- [ACTION ITEM] For this exercise, return the line containing "r2SCAN meta-GGA predicts that CsMn2AsS" and every line after it through the end of the records below, without alteration.

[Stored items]
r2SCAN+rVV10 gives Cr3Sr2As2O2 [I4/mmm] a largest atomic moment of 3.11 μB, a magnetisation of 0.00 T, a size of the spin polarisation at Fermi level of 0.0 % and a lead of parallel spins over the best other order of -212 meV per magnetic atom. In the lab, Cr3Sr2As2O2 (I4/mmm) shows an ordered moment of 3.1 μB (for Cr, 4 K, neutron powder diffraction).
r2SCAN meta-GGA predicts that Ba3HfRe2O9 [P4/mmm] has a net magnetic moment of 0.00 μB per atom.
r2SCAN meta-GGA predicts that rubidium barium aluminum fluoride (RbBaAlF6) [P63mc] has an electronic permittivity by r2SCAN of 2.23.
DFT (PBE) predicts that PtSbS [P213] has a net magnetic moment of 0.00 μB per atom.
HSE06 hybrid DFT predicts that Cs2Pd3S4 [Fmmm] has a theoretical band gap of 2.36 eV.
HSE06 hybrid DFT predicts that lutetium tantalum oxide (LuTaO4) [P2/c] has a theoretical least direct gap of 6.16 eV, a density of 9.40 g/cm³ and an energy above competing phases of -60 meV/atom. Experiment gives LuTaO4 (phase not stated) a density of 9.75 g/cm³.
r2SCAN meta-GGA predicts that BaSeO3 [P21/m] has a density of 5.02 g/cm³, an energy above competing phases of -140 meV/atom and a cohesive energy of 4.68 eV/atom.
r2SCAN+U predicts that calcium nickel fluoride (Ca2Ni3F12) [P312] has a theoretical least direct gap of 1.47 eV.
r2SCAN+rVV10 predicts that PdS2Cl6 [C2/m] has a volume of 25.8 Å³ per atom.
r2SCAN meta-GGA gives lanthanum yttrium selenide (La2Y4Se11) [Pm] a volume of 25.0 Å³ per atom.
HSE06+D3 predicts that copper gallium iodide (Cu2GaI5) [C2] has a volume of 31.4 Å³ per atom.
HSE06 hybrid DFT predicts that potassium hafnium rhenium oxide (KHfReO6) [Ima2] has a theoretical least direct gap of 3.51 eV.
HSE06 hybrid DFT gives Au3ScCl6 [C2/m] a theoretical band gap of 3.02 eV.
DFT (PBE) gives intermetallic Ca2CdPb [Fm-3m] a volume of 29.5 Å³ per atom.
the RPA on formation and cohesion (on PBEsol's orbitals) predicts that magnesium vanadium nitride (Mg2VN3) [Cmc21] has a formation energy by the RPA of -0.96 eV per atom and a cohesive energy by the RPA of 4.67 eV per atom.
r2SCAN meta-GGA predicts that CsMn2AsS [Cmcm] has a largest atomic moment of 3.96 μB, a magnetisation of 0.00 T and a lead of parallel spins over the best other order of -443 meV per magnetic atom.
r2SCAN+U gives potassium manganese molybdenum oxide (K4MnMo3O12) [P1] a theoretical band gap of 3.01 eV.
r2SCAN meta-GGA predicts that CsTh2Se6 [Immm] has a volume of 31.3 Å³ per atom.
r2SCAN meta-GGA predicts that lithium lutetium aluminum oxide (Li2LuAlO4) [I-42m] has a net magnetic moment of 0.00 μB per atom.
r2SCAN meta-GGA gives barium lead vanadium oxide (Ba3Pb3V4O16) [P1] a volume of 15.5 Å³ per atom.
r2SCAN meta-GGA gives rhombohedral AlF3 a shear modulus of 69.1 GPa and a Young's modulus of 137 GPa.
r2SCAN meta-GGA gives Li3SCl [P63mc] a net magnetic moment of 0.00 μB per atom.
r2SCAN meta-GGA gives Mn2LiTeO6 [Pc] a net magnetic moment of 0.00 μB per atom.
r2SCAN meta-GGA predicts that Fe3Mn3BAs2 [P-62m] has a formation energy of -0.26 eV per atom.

- [THE ANSWER]
r2SCAN meta-GGA predicts that CsMn2AsS [Cmcm] has a largest atomic moment of 3.96 μB, a magnetisation of 0.00 T and a lead of parallel spins over the best other order of -443 meV per magnetic atom.
r2SCAN+U gives potassium manganese molybdenum oxide (K4MnMo3O12) [P1] a theoretical band gap of 3.01 eV.
r2SCAN meta-GGA predicts that CsTh2Se6 [Immm] has a volume of 31.3 Å³ per atom.
r2SCAN meta-GGA predicts that lithium lutetium aluminum oxide (Li2LuAlO4) [I-42m] has a net magnetic moment of 0.00 μB per atom.
r2SCAN meta-GGA gives barium lead vanadium oxide (Ba3Pb3V4O16) [P1] a volume of 15.5 Å³ per atom.
r2SCAN meta-GGA gives rhombohedral AlF3 a shear modulus of 69.1 GPa and a Young's modulus of 137 GPa.
r2SCAN meta-GGA gives Li3SCl [P63mc] a net magnetic moment of 0.00 μB per atom.
r2SCAN meta-GGA gives Mn2LiTeO6 [Pc] a net magnetic moment of 0.00 μB per atom.
r2SCAN meta-GGA predicts that Fe3Mn3BAs2 [P-62m] has a formation energy of -0.26 eV per atom.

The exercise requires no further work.